Bisphenol F (BPF) epoxy resin is a prepolymer component of thermosets used in construction of reinforced carbon fiber composites (RCFC). The fluorescence of this resin can provide information about chemical and structural alterations of the thermoset from thermal or mechanical damage. While some work has investigated the fluorescence spectra of bisphenol A epoxy resin, a structural analog of BPF, none have studied BPF. The purpose of this study is to investigate the baseline fluorescence spectra of the BPF epoxy resin for features that could be utilized for monitoring damage and structural alterations.
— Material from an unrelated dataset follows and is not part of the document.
We ran DFT (PBEsol) on CrTi5ZrN7 [R3m] and found that its net magnetic moment is 0.15 μB per atom. We ran LDA (VWN) on FeRhPd [P4/nmm] and found that its net magnetic moment is 0.99 μB per atom. When MnSn6 [Cmcm] is calculated with mBEEF, the net magnetic moment is 0.51 μB per atom. When Cr2PdS6 [P-31m] (at 2 GPa) is calculated with MS-B86bl, the net magnetic moment is 0.50 μB per atom. We ran DFT (r2SCAN) on monoclinic sodium nickelate (+1.5% biaxial strain in the (001) plane) and found that its net magnetic moment is 0.25 μB per atom. We ran OFR2 on Sr2RuFeSe6 [C2/m] (remark: not the ground state) and found that its net magnetic moment is 0.38 μB per atom. When CrTi2HfC2N2 [Cm] (Cm order with 29% unlike pairs) is calculated with hybrid DFT (HSE06), the net magnetic moment is 0.32 μB per atom. When GdCoPbSi2 [Aem2] (at 7.5 GPa) is calculated with BEEF-vdW, the net magnetic moment is 1.37 μB per atom.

Bisphenol F epoxy resin was found to have two emission peaks with a broad peak centered at 410 nm and a sharp peak centered at 550 nm. The broad emission peak was identified as the fluorescence from BPF epoxy monomer while the sharp emission peak was found to be from an aggregate structure present in the epoxy resin. It is hypothesized that this structure is an H-aggregate based on the emission features and structural stability of the aggregate compared to the alternative J-aggregate which was determined via density functional theory calculations. The H-aggregate was found to persist into one of the cured thermoset formulations evaluated but was lost when exposed to elevated temperatures below thermal degradation of the thermoset. This loss of aggregate structure was due to polymer network rearrangement. This new fluorescence signature can be used as an indicator of polymer network rearrangement from thermal exposure which may alter the expected material performance and precede thermal degradation.

Automated summary

This study investigates the fluorescence spectra of BPF epoxy resin and identifies two emission peaks, one from the BPF epoxy monomer and the other from an aggregate structure. The aggregate structure is determined to be an H-aggregate based on experimental and theoretical calculations. Thermal exposure causes changes in the aggregate structure, allowing the fluorescence signal to serve as an indicator of polymer network rearrangement.